We cannot go to Calvary literally and find the water flowing from Jesus’s side, but we can come to the baptismal font and find Him in water with the Word that gives birth to us from above (see Exodus 7:17; 17:6). We cannot go to Calvary and hear His words “Father, forgive them” or “Today you will be with me in paradise”, but we can come privately to our pastor and have him, by Jesus’s authority, individually forgive our sins in His Name. We cannot go to Calvary and find the blood flowing from Jesus’s side, but we can come to the rail of this altar and find Him in bread that is His body and in wine that is His blood that gives us the forgiveness of sins, life, and salvation. We cannot go to Calvary, but we can come to His means of grace—Baptism, Absolution, and the Supper—and in those ways receive the benefits won at Calvary, by Him Who was “smitten on the cheek” for us.

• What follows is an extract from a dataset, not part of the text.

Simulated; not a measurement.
{"formula": "Fe4Co5", "space_group": "I4/mmm", "property": "magnetic moments under pressure", "method": {"name": "r²SCAN, from cells of slightly less and more volume with the shape and atoms relaxed, at 0 K", "program": "dft", "known_error": "In our tests of r²SCAN on three strongly magnetic metals, the net moment's fall with pressure was within 12% of the measured one in two of them, but three times too small in YFe₂, and in 29 crystals whose d ln m/d ln V was 1 or more, another meta-GGA found no magnetic order in half, and typically differed by a factor of two in the rest."}, "notes": ["The remaining notes are on the crystal's structure and ground state.", "r²SCAN puts the magnetic metals Cr, Fe and Co too low in energy beside many of their compounds, so one that has been made can seem unstable, most of all where that element is among its competing phases.", "r²SCAN can give a metal moments that are too large, or that the real one lacks, and can choose the wrong order."], "structure": {"cell": {"a": 8.501, "c": 2.83}, "sites": [["Fe", "8h", 0.335, 0.335, 0], ["Co", "2a", 0, 0, 0], ["Co", "8i", 0.3333, 0, 0]], "relaxed_in": "r²SCAN", "starting_structure": "a calculated one from the Alexandria database"}, "values": {"log_moment_slope_with_log_volume": 0.35, "hydrostatic_bulk_modulus_GPa": 201}, "ground_state": {"method": "r²SCAN", "program": "dft", "energy_above_hull_meV_per_atom": 51, "magnetic_order": "ferromagnetic"}, "notes_on_the_results": {"notes": ["With 2% less and more volume (steps of 0.02 in ln V), and the shape and atoms relaxed, in the same magnetic order, the pressure changes by +4.22 and −3.80 GPa, which is a bulk modulus of 201 GPa. Each 1% of volume changes a by 0.33% and c by 0.33%.", "The integral of the spin density's size, which is 2.58 μB per atom, changes by −0.69% when squeezed and by +0.71% when stretched, so d ln m/d ln V is 0.35. The net moment changes by −0.085 and +0.095 μB per formula unit."]}, "run_times": {"this_property": ["r²SCAN relaxation in a fixed cell, 5 runs (9 atoms, 768 k-points, spin-polarised): from 14 s (2 steps) to 21 s (3 steps) on 16 vCPUs (AMD EPYC), summing to 85 s."]}}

The governor’s soldiers struck Jesus on the head with a reed, reminiscent of the rod or staff or scepter that might discipline or correct a slave or son. As God the Father afflicted Jesus for us, for our benefit, so God the Father also afflicts us, for our benefit. Like our Lord, we are called to not resist the one who is evil, but, if anyone slaps us on the right cheek, to turn to him the other also (Matthew 5:39; Luke 6:29). Of course, we are more likely to want to retaliate—so our sinful natures continue to cling to us and too often win‑out over and against our redeemed natures that want to keep God’s commandments. So, with repentance and faith, we live every day in the forgiveness of sins—in the peace and joy that it brings, no matter what God permits us to face.

At the beginning of St. Matthew’s Gospel account, Gentiles sincerely worship the Child Jesus as “the King of the Jews” and give Him gold, frankincense, and myrrh (Matthew 2:1-2, 10-11). In the middle of St. Matthew’s Gospel account, as Gentiles pretend to worship the Man Jesus as “the King of the Jews” and give Him a robe, a crown, and a reed (Matthew 27:28-29). At the end of St. Matthew’s Gospel account, the eleven sincerely worship the Resurrected King of the Jews, to Whom all authority in heaven and on earth has been given (Matthew 28:16-18). Let us not miss the contrast, but, rather, let us be among those who now and so forever sincerely worship Him—Him Who was “Smitten on the cheek” for us.

Amen.

The peace of God, which passes all understanding, keep your hearts and minds in Christ Jesus. Amen.